Extract:
The probability that n dice are rolled is 1/2^n. Let SN denote the sum of the numbers shown on N dice. Find the probability of the following events: a) SN = 4, knowing that N is even; b) N = 2, given that SN = 3; c) N = 2, given that SN = 4 and the rst die showed the number 1; d) the largest number shown on any die is 4, knowing that N = 3.

Can somebody please help me with this?

For point a, we have two cases: N=2 and N=4. When N=2 we can get (1,3) (2,2) and (3,1) and N=4 (1,1,1,1) for favourable cases.

However, I don't know where the 1/2^n part comes in? The total number of cases should be 6^N, right? So 6^2 + 6^4 = 1332. Then, the number of favorable cases/total number of cases should give 6/1332? I think I'm missing something important here, please help me out! Thanks

@retek,

The probability that N is even is 1/3 (1/4 + 1/16 + 1/64 + ...).

The probability that N is 2 is 1/4.

The probability that N is 4 is 1/16.

The probability of rolling 4 with 2 dice is 3/6^2.

The probability of rolling 4 with 4 dice is 1/6^4.

Given that N is even, the probability of rolling 4 is:

[(1/4 * 3/6^2) + (1/16 * 1/6^4)] / (1/3)

which is :

[(P(N=2) * P(rolling 4 with 2 dice)) + (P(N=4) * P(rolling 4 with 4 dice))] / P(N is even)

Prompt:
Using the forum thread on dice probability above, answer the following:
(a) What does SN denote?
(b) Which favourable cases are listed for N=2 under point a?
(c) What probability is stated for rolling 4 with 4 dice?

Source information:
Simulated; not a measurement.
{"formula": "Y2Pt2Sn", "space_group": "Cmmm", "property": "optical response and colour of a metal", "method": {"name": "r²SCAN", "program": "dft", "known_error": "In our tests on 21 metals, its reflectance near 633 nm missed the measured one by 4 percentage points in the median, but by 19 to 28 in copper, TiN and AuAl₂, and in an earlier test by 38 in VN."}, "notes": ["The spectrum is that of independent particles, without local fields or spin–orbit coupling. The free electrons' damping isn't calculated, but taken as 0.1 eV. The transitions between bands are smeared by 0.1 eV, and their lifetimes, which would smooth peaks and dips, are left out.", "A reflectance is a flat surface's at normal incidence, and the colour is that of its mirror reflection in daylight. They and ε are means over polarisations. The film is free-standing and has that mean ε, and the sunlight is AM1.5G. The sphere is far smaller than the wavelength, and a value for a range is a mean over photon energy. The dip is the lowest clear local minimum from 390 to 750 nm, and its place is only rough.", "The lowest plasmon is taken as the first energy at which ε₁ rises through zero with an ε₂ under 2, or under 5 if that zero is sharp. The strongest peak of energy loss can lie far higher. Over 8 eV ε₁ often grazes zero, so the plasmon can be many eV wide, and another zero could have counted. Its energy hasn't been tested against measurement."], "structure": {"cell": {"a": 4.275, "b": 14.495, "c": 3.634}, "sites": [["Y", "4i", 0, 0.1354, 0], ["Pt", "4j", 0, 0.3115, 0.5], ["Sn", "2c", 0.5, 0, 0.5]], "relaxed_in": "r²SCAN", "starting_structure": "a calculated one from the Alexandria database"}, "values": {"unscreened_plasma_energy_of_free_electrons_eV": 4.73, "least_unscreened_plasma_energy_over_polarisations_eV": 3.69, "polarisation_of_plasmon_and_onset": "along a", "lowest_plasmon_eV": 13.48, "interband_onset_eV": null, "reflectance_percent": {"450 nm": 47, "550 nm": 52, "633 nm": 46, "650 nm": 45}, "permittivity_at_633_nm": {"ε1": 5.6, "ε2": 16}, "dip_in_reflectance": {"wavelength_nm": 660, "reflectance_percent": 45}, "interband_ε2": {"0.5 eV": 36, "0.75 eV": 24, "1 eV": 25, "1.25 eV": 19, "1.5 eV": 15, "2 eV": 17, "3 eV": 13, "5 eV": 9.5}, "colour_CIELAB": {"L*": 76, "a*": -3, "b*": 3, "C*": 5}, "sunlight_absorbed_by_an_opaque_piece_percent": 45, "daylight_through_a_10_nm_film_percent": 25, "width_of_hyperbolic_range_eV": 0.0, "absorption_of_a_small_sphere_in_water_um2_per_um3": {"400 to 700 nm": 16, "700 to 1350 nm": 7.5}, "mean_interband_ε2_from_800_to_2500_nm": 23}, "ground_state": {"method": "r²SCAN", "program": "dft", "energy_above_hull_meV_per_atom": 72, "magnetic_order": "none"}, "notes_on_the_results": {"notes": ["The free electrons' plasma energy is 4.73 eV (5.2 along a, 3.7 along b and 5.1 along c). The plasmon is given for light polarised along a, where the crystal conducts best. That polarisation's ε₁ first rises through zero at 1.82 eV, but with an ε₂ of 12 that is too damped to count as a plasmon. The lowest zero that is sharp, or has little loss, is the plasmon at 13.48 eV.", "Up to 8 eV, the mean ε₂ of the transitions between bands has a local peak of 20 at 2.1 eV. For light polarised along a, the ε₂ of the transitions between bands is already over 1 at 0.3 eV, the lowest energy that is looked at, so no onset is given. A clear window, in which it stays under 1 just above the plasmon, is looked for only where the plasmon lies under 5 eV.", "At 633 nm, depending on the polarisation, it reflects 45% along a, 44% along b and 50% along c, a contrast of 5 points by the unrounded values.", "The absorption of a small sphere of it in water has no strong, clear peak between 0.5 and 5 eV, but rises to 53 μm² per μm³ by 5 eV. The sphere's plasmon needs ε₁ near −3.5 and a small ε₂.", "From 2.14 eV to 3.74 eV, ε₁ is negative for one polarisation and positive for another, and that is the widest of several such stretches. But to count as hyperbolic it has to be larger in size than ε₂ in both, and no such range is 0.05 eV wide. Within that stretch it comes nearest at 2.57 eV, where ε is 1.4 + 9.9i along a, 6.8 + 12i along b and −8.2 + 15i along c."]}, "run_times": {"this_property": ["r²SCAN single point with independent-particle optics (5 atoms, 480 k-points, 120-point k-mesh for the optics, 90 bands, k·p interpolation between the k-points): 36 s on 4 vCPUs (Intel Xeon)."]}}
---
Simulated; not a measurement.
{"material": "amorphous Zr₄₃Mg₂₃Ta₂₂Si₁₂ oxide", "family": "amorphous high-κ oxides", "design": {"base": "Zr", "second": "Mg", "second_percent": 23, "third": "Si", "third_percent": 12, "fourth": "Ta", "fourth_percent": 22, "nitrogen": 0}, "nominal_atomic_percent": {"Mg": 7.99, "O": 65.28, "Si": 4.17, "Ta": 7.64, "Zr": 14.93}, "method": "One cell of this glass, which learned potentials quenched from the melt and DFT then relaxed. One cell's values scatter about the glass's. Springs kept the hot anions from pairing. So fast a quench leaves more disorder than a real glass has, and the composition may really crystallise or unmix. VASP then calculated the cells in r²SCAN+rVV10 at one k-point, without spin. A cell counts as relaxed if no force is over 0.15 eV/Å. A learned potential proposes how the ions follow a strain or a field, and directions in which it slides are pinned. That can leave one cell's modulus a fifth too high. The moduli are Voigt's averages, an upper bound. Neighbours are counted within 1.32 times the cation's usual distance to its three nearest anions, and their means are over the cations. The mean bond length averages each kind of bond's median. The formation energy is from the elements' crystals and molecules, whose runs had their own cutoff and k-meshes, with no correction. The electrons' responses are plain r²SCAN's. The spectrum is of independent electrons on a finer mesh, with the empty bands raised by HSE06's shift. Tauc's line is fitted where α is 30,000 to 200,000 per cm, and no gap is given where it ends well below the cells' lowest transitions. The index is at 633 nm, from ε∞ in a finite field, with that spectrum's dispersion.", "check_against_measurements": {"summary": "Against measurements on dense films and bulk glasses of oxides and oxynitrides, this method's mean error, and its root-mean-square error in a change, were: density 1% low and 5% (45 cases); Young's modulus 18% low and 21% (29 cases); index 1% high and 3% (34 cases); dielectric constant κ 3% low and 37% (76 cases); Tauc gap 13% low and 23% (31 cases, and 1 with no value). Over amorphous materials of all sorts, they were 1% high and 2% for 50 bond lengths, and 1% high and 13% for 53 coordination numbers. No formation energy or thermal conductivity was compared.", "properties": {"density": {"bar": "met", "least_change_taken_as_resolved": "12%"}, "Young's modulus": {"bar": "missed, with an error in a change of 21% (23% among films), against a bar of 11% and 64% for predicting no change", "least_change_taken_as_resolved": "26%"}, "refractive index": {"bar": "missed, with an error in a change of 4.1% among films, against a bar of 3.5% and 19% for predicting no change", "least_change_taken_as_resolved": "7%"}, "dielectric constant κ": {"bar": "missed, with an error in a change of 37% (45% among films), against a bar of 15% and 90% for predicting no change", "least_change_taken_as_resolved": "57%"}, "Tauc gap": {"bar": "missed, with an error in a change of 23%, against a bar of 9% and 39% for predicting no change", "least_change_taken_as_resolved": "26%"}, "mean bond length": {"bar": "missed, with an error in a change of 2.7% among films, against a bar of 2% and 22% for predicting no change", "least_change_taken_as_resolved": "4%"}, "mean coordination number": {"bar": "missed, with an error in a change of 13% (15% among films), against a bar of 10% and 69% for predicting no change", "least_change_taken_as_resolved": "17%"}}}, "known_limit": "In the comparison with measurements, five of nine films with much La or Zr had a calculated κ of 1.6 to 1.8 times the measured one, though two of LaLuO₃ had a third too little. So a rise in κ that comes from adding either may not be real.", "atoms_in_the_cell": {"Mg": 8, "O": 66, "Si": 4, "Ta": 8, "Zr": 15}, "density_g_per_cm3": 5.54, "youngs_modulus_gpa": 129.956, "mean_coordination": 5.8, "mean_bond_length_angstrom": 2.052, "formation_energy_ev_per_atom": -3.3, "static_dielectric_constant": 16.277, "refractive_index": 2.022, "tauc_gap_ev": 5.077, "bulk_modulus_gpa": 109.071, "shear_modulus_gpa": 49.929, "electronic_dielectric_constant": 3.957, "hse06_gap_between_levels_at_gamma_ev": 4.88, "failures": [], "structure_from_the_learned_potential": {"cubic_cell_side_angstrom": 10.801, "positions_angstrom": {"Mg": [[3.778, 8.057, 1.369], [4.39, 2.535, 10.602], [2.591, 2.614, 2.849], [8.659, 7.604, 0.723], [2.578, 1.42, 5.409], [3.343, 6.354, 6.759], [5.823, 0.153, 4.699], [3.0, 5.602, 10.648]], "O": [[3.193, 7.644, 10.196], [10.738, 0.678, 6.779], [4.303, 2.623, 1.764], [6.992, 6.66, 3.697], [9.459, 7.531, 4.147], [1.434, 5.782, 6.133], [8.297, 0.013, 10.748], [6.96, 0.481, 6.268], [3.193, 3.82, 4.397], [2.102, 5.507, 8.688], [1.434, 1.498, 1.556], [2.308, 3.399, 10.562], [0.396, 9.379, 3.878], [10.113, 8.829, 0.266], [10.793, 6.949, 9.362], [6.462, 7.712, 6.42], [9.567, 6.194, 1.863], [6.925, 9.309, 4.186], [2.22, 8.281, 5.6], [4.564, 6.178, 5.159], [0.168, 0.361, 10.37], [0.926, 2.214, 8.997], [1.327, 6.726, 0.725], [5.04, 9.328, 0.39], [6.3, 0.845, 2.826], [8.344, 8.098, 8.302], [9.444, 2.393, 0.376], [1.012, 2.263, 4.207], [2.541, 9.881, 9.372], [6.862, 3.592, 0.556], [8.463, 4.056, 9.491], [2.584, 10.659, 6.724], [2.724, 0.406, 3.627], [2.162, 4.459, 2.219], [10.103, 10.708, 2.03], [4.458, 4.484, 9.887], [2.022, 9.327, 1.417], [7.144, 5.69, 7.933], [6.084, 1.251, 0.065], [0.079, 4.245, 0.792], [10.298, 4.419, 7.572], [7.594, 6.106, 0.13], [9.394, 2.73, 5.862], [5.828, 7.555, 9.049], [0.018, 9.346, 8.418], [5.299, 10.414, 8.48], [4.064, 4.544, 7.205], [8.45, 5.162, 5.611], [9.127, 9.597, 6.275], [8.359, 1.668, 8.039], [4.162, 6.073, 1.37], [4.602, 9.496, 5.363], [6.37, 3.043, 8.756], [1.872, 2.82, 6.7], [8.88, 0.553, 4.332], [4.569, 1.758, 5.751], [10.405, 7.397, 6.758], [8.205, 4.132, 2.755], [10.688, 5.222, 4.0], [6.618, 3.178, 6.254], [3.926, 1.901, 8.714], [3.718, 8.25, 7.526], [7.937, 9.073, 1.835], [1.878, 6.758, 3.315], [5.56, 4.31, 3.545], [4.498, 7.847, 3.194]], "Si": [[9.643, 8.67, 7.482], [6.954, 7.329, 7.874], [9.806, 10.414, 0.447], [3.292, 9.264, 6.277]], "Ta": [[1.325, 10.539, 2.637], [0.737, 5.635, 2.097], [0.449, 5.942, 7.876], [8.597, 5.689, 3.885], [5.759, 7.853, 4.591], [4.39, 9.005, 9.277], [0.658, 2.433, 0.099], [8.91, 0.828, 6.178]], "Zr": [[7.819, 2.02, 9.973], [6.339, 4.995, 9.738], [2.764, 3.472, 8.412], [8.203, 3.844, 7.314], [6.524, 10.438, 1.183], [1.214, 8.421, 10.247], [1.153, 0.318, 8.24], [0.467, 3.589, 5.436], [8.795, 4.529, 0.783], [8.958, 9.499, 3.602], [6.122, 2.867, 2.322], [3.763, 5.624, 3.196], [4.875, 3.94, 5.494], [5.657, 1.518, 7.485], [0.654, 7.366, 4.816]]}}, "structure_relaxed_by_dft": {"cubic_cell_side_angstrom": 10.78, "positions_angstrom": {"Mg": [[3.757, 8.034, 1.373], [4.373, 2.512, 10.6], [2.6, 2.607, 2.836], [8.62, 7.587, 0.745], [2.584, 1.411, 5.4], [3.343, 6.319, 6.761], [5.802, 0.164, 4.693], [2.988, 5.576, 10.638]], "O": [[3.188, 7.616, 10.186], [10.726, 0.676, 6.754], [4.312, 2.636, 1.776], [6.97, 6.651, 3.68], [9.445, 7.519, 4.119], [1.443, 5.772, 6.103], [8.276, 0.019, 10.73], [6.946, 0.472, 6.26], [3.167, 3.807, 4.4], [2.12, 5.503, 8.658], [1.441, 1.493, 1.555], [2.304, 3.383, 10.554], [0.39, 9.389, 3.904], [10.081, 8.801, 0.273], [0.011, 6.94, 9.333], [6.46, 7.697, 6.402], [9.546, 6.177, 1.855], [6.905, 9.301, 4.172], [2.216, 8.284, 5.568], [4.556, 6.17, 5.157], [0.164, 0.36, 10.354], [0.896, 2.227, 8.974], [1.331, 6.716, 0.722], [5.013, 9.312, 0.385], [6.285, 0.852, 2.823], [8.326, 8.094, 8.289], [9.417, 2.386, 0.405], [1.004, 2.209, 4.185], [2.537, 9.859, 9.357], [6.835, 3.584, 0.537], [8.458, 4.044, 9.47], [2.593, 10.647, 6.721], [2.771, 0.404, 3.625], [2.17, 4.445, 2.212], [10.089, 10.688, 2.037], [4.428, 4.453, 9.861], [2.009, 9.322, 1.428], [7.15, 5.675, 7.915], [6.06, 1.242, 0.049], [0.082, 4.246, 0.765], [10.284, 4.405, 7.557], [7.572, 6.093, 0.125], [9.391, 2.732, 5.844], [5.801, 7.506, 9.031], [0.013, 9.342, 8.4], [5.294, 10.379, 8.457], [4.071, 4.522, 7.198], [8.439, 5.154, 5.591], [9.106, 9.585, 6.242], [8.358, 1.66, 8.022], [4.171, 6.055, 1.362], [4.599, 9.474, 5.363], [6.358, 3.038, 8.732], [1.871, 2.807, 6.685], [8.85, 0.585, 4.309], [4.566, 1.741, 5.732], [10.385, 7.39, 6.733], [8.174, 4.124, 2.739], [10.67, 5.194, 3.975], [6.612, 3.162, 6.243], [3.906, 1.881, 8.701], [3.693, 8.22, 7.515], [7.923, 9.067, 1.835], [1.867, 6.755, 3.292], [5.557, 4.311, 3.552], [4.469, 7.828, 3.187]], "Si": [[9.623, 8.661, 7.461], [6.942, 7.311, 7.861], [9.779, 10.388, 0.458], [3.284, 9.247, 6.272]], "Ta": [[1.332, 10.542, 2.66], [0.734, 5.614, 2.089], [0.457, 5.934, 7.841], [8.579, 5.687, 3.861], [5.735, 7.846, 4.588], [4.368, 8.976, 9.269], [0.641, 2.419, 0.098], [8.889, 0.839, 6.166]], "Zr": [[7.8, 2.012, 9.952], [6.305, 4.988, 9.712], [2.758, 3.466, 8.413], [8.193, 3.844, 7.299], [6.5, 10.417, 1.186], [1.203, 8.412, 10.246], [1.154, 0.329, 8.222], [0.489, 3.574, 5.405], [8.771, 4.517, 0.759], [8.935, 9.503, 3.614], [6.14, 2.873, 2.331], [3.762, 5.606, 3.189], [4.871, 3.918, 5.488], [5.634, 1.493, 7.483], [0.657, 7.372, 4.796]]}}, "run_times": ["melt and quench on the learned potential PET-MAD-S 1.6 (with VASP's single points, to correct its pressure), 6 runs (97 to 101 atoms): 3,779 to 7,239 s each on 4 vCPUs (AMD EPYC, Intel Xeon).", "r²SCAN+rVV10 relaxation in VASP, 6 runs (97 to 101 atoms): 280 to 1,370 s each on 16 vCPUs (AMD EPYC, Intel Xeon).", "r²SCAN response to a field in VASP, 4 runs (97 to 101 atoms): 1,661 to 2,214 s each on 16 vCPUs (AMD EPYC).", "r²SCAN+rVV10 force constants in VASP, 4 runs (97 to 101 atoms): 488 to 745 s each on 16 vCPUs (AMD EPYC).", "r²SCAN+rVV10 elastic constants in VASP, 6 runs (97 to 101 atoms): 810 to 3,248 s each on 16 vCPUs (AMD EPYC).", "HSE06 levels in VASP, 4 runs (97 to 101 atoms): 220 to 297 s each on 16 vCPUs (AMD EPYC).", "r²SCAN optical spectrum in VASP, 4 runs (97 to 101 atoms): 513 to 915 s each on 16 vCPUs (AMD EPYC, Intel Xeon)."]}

Result of the task:
(a) The sum of the numbers shown on N dice.
(b) (1,3), (2,2) and (3,1).
(c) 1/6^4.